As 2010 begins to unfold in the business and economic communities, one thing is clear, last year’s financial turmoil has left most companies and their executives feeling like they have just gotten off the longest Tilt-A-Whirl ride in recent history. In addition, the idea of potentially having to ride it again in 2010 leaves most people feeling a little unsettled.
The good news is that although 2009 was difficult across the board for just about everyone, in looking back over the year it is evident that there was still money out there to be had. However, it was diverted into directions that were dictated largely by the changing face of the consumer, who has also been riding the Tilt-A-Whirl.
Victor Cheng explains it this way. “There is still a large flow of money out there, however it has been diverted and it is our job to tailor our business plans to follow that money flow.”
What this means is looking at all aspects of your business to see where your consumer base is spending their money. While you may view yourself as a company that provides Service A and not Service B, what you might find after doing a little analysis and reflection is that Service B is where your consumers are diverting their cash flow.
Now more then ever, the executive has to be nimble and light on his or her feet to change the direction and business focus in a timely manner to meet this cash flow diversion.
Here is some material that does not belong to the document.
was held, since in a supercell one defect can make whole layers slide, as it couldn't in a large crystal. Where W has a partly filled d or f shell, its levels are less sure, since its starting structures and spins come from semilocal functionals, and a hybrid too can misplace such a shell. No run was made at a negative charge, since the search stops where PBEsol shows no level of the defect's own for more electrons, so such a state isn't ruled out."], "on DD-RSH-CAM": ["Our DFT code then relaxed the perfect cell and one of the defect's structures in DD-RSH-CAM, on the same lattice but without dispersion forces. The perfect cell's atoms moved by up to 0.02 Å, which gained 0.14 eV, and the defect's structures were given the same moves beforehand. The valence-band top is the perfect cell's highest level, moved by DD-RSH-CAM's step from its k-point to the true top. The gap of 1.38 eV is DD-RSH-CAM's by our DFT code on r²SCAN's structure, plus the 0.02 eV by which relaxing widened it at the cell's k-point. DD-RSH-CAM's share of exact exchange falls from 100% at short range to 8% at long range, which is the inverse of the crystal's electronic permittivity, and is half way between at 0.4 Å. Where a band edge is made of d levels whose shell isn't full, DD-RSH-CAM's gap can be far too wide: by 1 to 3 eV in the monoxides from MnO to NiO (Liu et al., 2020, J. Phys.: Condens. Matter 32, 015502). In our tests it is 0.7 eV too wide in TiO₂, whose shell is empty, and in LiCoO₂, whose cobalt has no moment, it is 6.5 eV where HSE06 gives 4.2.", "At each structure's end our DFT code searched for a lower electronic state, with the net spin free. The atoms were held in that search, so it can miss a state that is lower only once they have moved. For the states that count it found none more than 0.03 eV lower.", "With r²SCAN+rVV10, VASP also relaxed the states that are stable or nearly so in a larger supercell, of 114 atoms whose images lie 14.4 Å apart, and corrected them likewise. That changed their energies by −0.01 eV at 0. In that cell they and the perfect crystal were last relaxed with four k-points in place of one, which by itself changed their energies by up to 0.01 eV. DD-RSH-CAM wasn't run in that cell, and its energies at those charges are given the same changes. Any other charge takes the change of the nearest one that was repeated.", "The defect is neutral at every Fermi level, with no level found in the gap. No positive state was found to be stable in the gap. No negative state was found to be stable in the gap.", "Counting from the valence-band top, the study from r²SCAN+rVV10's energies, in HSE06's gap of 1.4 eV, has no level in the gap.", "At a charge of 0, it has 6 Se at 2.52 Å, where Mo had 6 Se at 2.51 Å.", "The defect's own relaxation in DD-RSH-CAM gained 0.00 eV at 0.", "Each layer's mean position in its plane was held, since in a supercell one defect can make whole layers slide, as it couldn't in a large crystal. Where W has a partly filled d or f shell, its levels are less sure, since its starting structures and spins come from semilocal functionals, and a hybrid too can misplace such a shell. No run was made at a negative charge, since the search stops where PBEsol shows no level of the defect's own for more electrons, so such a state isn't ruled out."]}, "run_times": ["HSE06 single point, with a search for lower states, in our DFT code (54 atoms): 570 s on 8 vCPUs (AMD EPYC).", "HSE06 relaxation, with a search for lower states, in our DFT code, 2 runs (54 atoms): 230 to 421 s each on 8 vCPUs (AMD EPYC).", "HSE06 band edges of the host in our DFT code (6 atoms): 6 s on 16 vCPUs (Intel Xeon).", "DD-RSH-CAM single point, with a search for lower states, in our DFT code (54 atoms): 1,022 s on 8 vCPUs (Intel Xeon).", "DD-RSH-CAM relaxation, with a search for lower states, in our DFT code, 2 runs (54 atoms): 297 to 1,000 s each on 8 vCPUs (Intel Xeon).", "DD-RSH-CAM band edges of the host in our DFT code (6 atoms): 10 s on 16 vCPUs (Intel Xeon).", "HSE06 single point of a reference in our DFT code, 2 runs (1 atoms): 11 to 14 s each on 8 vCPUs (AMD EPYC).", "r²SCAN+rVV10 single point, with a search for lower states, in our DFT code, 2 runs (54 atoms): 124 to 277 s each on 8 vCPUs (AMD EPYC, Intel Xeon).", "r²SCAN+rVV10 single point of a reference in our DFT code, 2 runs (1 atoms): 3 to 4 s each on 8 vCPUs (AMD EPYC)."]}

Recession or not, the money is spent, it just is spent differently when times get tough. The questions that need asking and answering are:
1. How is the money being spent differently?
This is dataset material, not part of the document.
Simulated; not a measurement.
{"formula": "Sr2Pt4CuAl3", "space_group": "P-4m2", "property": "plasma frequency and Fermi velocity", "method": {"name": "r²SCAN", "program": "The DFT code and BoltzTraP2 26.3.1", "known_error": "In our tests on 28 metals, its plasma frequencies missed the measured ones by 13% in the median and were mostly too high, most of all in the magnets Fe and FeSn, at 1.7 and 2.6 times the measured."}, "notes": ["BoltzTraP2 interpolated the bands from 276 irreducible k-points. The sums over the Fermi surface are at 300 K, without spin–orbit coupling. The plasma frequency is Drude's, unscreened. All electrons are taken to have one mean free path λ, which isn't calculated. Correlations that make electrons heavier are left out."], "values": {"plasma_frequency_eV": 4.59, "rms_fermi_velocity_1e5_m_per_s": 6.29, "resistivity_times_mean_free_path_1e-16_ohm_m2": 15.1, "lowest_plasma_frequency_eV": 3.24, "highest_plasma_frequency_eV": 5.14, "resistivity_times_mean_free_path_along_best_axis_1e-16_ohm_m2": 12.1, "resistivity_times_mean_free_path_along_worst_axis_1e-16_ohm_m2": 29.9}, "structure": {"cell": {"a": 4.362, "c": 10.178}, "sites": [["Sr", "2g", 0, 0.5, 0.2529], ["Pt", "1a", 0, 0, 0], ["Pt", "1b", 0.5, 0.5, 0], ["Pt", "2g", 0, 0.5, 0.6326], ["Cu", "1c", 0.5, 0.5, 0.5], ["Al", "1d", 0, 0, 0.5], ["Al", "2g", 0, 0.5, 0.8783]], "relaxed_in": "r²SCAN", "starting_structure": "a calculated one from the Alexandria database"}, "ground_state": {"method": "r²SCAN", "program": "dft", "energy_above_hull_meV_per_atom": 34, "magnetic_order": "none"}, "notes_on_the_results": {"notes": ["The plasma frequency is 5.14 eV in the ab plane and 3.24 along c, with a root mean square of 4.59. On their own k-mesh, these sums have 0.40 states per eV and atom at the Fermi level.", "The resistivity times λ is 12.1 × 10⁻¹⁶ Ω m² in the ab plane and 29.9 along c, with a harmonic mean of 15.1."]}, "run_times": {"this_property": ["r²SCAN single point with band energies (10 atoms, 256 k-points, bands at 50 k-points): 26 s on 4 vCPUs (AMD EPYC).", "r²SCAN single point with band energies, 4 runs (10 atoms, 256 k-points): from 20 s (bands at 126 k-points) to 23 s (bands at 320 k-points) on 16 vCPUs (AMD EPYC), summing to 86 s.", "BoltzTraP2, band interpolation and Boltzmann transport, 3 runs (10 atoms, 9 bands): from 8 s (126 irreducible k-points) to 10 s (276 irreducible k-points) on 4 vCPUs (AMD EPYC), summing to 27 s.", "Together these used 26 vCPU-minutes."]}}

2. How can your business capitalize on this change?
3. Are there other markets into which you could easily expand given what
you already know and already do.
It’s time to move from overworking your defense and to start pumping up your offense. You can re-define the culture and mission of your company and ensure that your company’s actions are in line with this redefinition of culture and mission. Involving your staff members in this conversation is key, they are the ones in the trenches and have first hand information that could be beneficial to the success of discovering how best to move your company forward and help you achieve the best possible positioning of your company for recovery as the recession slowly recedes.
Economic recovery will come. In the meantime, the company and executive who look at the economic landscape with a willingness to see new and different opportunities, embrace the changes necessary to take advantage of the changes and can execute a company redefinition with staff participation and buy in can be well positioned when economic recovery returns.